> **Work item**: Write out every entry below word for word, leaving nothing out.

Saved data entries
=== Section Start ===

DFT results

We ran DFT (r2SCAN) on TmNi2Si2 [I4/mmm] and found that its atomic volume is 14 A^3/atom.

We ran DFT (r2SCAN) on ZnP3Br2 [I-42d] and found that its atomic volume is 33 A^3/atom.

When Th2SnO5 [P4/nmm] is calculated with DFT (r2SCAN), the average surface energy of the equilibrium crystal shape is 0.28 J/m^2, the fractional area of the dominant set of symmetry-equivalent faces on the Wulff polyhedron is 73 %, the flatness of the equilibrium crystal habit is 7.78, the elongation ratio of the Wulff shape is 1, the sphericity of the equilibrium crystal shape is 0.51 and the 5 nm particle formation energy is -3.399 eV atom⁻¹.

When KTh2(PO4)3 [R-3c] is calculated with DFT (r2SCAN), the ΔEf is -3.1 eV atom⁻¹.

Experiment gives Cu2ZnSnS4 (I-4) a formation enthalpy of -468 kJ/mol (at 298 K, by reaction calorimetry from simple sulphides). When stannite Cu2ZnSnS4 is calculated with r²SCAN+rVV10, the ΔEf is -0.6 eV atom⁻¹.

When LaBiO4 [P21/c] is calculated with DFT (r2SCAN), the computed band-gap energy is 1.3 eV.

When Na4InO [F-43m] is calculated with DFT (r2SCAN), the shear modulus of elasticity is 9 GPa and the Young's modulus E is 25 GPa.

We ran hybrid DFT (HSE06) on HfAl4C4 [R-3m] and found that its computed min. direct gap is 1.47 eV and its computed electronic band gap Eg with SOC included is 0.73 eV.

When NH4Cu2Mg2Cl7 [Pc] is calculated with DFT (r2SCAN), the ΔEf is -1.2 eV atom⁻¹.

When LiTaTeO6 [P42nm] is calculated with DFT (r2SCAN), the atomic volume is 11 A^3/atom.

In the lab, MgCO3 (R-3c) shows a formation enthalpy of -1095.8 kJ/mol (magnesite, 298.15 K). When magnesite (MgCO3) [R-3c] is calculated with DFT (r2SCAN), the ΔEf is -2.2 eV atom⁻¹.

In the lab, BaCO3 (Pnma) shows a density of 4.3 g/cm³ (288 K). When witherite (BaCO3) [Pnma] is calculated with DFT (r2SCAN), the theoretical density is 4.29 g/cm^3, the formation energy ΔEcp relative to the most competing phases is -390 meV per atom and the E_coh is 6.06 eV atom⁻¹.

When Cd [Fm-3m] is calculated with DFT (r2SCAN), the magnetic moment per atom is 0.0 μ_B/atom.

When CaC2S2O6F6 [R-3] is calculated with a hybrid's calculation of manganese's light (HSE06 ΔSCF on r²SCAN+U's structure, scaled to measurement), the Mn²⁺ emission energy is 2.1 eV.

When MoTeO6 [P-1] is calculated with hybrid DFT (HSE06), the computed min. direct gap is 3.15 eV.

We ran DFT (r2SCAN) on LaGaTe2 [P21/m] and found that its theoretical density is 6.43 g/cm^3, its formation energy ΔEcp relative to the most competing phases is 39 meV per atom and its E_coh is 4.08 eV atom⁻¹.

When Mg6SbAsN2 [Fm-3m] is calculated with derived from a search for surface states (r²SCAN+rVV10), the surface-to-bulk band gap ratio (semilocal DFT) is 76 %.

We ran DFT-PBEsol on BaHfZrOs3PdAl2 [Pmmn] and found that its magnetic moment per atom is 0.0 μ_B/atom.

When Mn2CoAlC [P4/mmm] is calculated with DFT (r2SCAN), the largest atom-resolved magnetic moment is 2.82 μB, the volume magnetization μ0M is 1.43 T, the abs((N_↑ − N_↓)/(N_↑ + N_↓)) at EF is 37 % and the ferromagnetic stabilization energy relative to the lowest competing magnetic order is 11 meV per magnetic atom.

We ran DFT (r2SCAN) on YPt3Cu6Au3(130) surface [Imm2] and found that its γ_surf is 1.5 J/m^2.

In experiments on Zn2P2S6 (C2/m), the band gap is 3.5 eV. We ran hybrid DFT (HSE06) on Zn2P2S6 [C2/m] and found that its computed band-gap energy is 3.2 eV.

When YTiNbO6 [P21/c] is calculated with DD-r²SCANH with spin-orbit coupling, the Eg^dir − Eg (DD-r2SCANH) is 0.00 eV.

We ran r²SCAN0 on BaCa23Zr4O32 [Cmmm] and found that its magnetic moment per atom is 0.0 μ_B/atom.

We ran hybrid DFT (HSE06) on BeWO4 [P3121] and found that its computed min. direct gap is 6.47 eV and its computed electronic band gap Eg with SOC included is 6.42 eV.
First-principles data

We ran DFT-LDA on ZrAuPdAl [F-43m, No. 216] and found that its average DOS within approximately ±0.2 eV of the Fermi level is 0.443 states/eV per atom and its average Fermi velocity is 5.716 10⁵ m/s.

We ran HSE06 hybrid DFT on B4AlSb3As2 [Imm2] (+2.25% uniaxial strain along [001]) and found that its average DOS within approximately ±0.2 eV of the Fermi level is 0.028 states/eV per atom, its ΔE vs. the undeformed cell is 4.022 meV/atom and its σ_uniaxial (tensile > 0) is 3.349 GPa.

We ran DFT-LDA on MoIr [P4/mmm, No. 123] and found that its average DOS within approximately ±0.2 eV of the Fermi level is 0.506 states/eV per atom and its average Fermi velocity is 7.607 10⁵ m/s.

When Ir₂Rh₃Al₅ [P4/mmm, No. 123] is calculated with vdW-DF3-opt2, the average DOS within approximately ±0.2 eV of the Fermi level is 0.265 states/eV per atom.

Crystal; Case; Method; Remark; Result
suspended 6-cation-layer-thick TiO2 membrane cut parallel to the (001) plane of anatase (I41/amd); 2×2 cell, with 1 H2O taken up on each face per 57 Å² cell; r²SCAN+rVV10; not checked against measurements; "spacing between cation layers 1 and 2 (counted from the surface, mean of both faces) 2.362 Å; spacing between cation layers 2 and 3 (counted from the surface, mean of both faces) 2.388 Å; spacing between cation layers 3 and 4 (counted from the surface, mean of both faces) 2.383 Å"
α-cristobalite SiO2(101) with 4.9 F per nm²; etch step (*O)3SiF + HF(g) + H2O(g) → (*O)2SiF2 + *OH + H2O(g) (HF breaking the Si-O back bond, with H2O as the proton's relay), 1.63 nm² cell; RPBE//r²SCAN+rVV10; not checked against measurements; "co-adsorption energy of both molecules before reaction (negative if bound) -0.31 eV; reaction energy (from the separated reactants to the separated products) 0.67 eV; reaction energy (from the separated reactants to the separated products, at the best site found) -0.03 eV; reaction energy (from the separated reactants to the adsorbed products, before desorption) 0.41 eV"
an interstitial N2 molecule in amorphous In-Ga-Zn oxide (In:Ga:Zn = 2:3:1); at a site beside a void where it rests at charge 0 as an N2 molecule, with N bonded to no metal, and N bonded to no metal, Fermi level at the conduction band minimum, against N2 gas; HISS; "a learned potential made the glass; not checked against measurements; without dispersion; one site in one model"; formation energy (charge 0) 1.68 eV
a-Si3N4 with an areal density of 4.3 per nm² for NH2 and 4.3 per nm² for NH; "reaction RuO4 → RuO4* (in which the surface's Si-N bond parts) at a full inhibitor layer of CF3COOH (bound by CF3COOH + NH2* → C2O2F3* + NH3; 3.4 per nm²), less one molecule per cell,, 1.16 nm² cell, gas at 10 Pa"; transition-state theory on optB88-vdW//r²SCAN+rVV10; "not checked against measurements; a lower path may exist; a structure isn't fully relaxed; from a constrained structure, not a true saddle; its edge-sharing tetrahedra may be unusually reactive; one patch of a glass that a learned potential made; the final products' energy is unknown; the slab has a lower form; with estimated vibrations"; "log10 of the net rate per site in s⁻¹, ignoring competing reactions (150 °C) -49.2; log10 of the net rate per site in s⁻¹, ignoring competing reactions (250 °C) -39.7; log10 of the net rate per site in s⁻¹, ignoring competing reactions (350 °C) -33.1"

=== Section End ===

> **Task answer**:
DFT results

We ran DFT (r2SCAN) on TmNi2Si2 [I4/mmm] and found that its atomic volume is 14 A^3/atom.

We ran DFT (r2SCAN) on ZnP3Br2 [I-42d] and found that its atomic volume is 33 A^3/atom.

When Th2SnO5 [P4/nmm] is calculated with DFT (r2SCAN), the average surface energy of the equilibrium crystal shape is 0.28 J/m^2, the fractional area of the dominant set of symmetry-equivalent faces on the Wulff polyhedron is 73 %, the flatness of the equilibrium crystal habit is 7.78, the elongation ratio of the Wulff shape is 1, the sphericity of the equilibrium crystal shape is 0.51 and the 5 nm particle formation energy is -3.399 eV atom⁻¹.

When KTh2(PO4)3 [R-3c] is calculated with DFT (r2SCAN), the ΔEf is -3.1 eV atom⁻¹.

Experiment gives Cu2ZnSnS4 (I-4) a formation enthalpy of -468 kJ/mol (at 298 K, by reaction calorimetry from simple sulphides). When stannite Cu2ZnSnS4 is calculated with r²SCAN+rVV10, the ΔEf is -0.6 eV atom⁻¹.

When LaBiO4 [P21/c] is calculated with DFT (r2SCAN), the computed band-gap energy is 1.3 eV.

When Na4InO [F-43m] is calculated with DFT (r2SCAN), the shear modulus of elasticity is 9 GPa and the Young's modulus E is 25 GPa.

We ran hybrid DFT (HSE06) on HfAl4C4 [R-3m] and found that its computed min. direct gap is 1.47 eV and its computed electronic band gap Eg with SOC included is 0.73 eV.

When NH4Cu2Mg2Cl7 [Pc] is calculated with DFT (r2SCAN), the ΔEf is -1.2 eV atom⁻¹.

When LiTaTeO6 [P42nm] is calculated with DFT (r2SCAN), the atomic volume is 11 A^3/atom.

In the lab, MgCO3 (R-3c) shows a formation enthalpy of -1095.8 kJ/mol (magnesite, 298.15 K). When magnesite (MgCO3) [R-3c] is calculated with DFT (r2SCAN), the ΔEf is -2.2 eV atom⁻¹.

In the lab, BaCO3 (Pnma) shows a density of 4.3 g/cm³ (288 K). When witherite (BaCO3) [Pnma] is calculated with DFT (r2SCAN), the theoretical density is 4.29 g/cm^3, the formation energy ΔEcp relative to the most competing phases is -390 meV per atom and the E_coh is 6.06 eV atom⁻¹.

When Cd [Fm-3m] is calculated with DFT (r2SCAN), the magnetic moment per atom is 0.0 μ_B/atom.

When CaC2S2O6F6 [R-3] is calculated with a hybrid's calculation of manganese's light (HSE06 ΔSCF on r²SCAN+U's structure, scaled to measurement), the Mn²⁺ emission energy is 2.1 eV.

When MoTeO6 [P-1] is calculated with hybrid DFT (HSE06), the computed min. direct gap is 3.15 eV.

We ran DFT (r2SCAN) on LaGaTe2 [P21/m] and found that its theoretical density is 6.43 g/cm^3, its formation energy ΔEcp relative to the most competing phases is 39 meV per atom and its E_coh is 4.08 eV atom⁻¹.

When Mg6SbAsN2 [Fm-3m] is calculated with derived from a search for surface states (r²SCAN+rVV10), the surface-to-bulk band gap ratio (semilocal DFT) is 76 %.

We ran DFT-PBEsol on BaHfZrOs3PdAl2 [Pmmn] and found that its magnetic moment per atom is 0.0 μ_B/atom.

When Mn2CoAlC [P4/mmm] is calculated with DFT (r2SCAN), the largest atom-resolved magnetic moment is 2.82 μB, the volume magnetization μ0M is 1.43 T, the abs((N_↑ − N_↓)/(N_↑ + N_↓)) at EF is 37 % and the ferromagnetic stabilization energy relative to the lowest competing magnetic order is 11 meV per magnetic atom.

We ran DFT (r2SCAN) on YPt3Cu6Au3(130) surface [Imm2] and found that its γ_surf is 1.5 J/m^2.

In experiments on Zn2P2S6 (C2/m), the band gap is 3.5 eV. We ran hybrid DFT (HSE06) on Zn2P2S6 [C2/m] and found that its computed band-gap energy is 3.2 eV.

When YTiNbO6 [P21/c] is calculated with DD-r²SCANH with spin-orbit coupling, the Eg^dir − Eg (DD-r2SCANH) is 0.00 eV.

We ran r²SCAN0 on BaCa23Zr4O32 [Cmmm] and found that its magnetic moment per atom is 0.0 μ_B/atom.

We ran hybrid DFT (HSE06) on BeWO4 [P3121] and found that its computed min. direct gap is 6.47 eV and its computed electronic band gap Eg with SOC included is 6.42 eV.
First-principles data

We ran DFT-LDA on ZrAuPdAl [F-43m, No. 216] and found that its average DOS within approximately ±0.2 eV of the Fermi level is 0.443 states/eV per atom and its average Fermi velocity is 5.716 10⁵ m/s.

We ran HSE06 hybrid DFT on B4AlSb3As2 [Imm2] (+2.25% uniaxial strain along [001]) and found that its average DOS within approximately ±0.2 eV of the Fermi level is 0.028 states/eV per atom, its ΔE vs. the undeformed cell is 4.022 meV/atom and its σ_uniaxial (tensile > 0) is 3.349 GPa.

We ran DFT-LDA on MoIr [P4/mmm, No. 123] and found that its average DOS within approximately ±0.2 eV of the Fermi level is 0.506 states/eV per atom and its average Fermi velocity is 7.607 10⁵ m/s.

When Ir₂Rh₃Al₅ [P4/mmm, No. 123] is calculated with vdW-DF3-opt2, the average DOS within approximately ±0.2 eV of the Fermi level is 0.265 states/eV per atom.

Crystal; Case; Method; Remark; Result
suspended 6-cation-layer-thick TiO2 membrane cut parallel to the (001) plane of anatase (I41/amd); 2×2 cell, with 1 H2O taken up on each face per 57 Å² cell; r²SCAN+rVV10; not checked against measurements; "spacing between cation layers 1 and 2 (counted from the surface, mean of both faces) 2.362 Å; spacing between cation layers 2 and 3 (counted from the surface, mean of both faces) 2.388 Å; spacing between cation layers 3 and 4 (counted from the surface, mean of both faces) 2.383 Å"
α-cristobalite SiO2(101) with 4.9 F per nm²; etch step (*O)3SiF + HF(g) + H2O(g) → (*O)2SiF2 + *OH + H2O(g) (HF breaking the Si-O back bond, with H2O as the proton's relay), 1.63 nm² cell; RPBE//r²SCAN+rVV10; not checked against measurements; "co-adsorption energy of both molecules before reaction (negative if bound) -0.31 eV; reaction energy (from the separated reactants to the separated products) 0.67 eV; reaction energy (from the separated reactants to the separated products, at the best site found) -0.03 eV; reaction energy (from the separated reactants to the adsorbed products, before desorption) 0.41 eV"
an interstitial N2 molecule in amorphous In-Ga-Zn oxide (In:Ga:Zn = 2:3:1); at a site beside a void where it rests at charge 0 as an N2 molecule, with N bonded to no metal, and N bonded to no metal, Fermi level at the conduction band minimum, against N2 gas; HISS; "a learned potential made the glass; not checked against measurements; without dispersion; one site in one model"; formation energy (charge 0) 1.68 eV
a-Si3N4 with an areal density of 4.3 per nm² for NH2 and 4.3 per nm² for NH; "reaction RuO4 → RuO4* (in which the surface's Si-N bond parts) at a full inhibitor layer of CF3COOH (bound by CF3COOH + NH2* → C2O2F3* + NH3; 3.4 per nm²), less one molecule per cell,, 1.16 nm² cell, gas at 10 Pa"; transition-state theory on optB88-vdW//r²SCAN+rVV10; "not checked against measurements; a lower path may exist; a structure isn't fully relaxed; from a constrained structure, not a true saddle; its edge-sharing tetrahedra may be unusually reactive; one patch of a glass that a learned potential made; the final products' energy is unknown; the slab has a lower form; with estimated vibrations"; "log10 of the net rate per site in s⁻¹, ignoring competing reactions (150 °C) -49.2; log10 of the net rate per site in s⁻¹, ignoring competing reactions (250 °C) -39.7; log10 of the net rate per site in s⁻¹, ignoring competing reactions (350 °C) -33.1"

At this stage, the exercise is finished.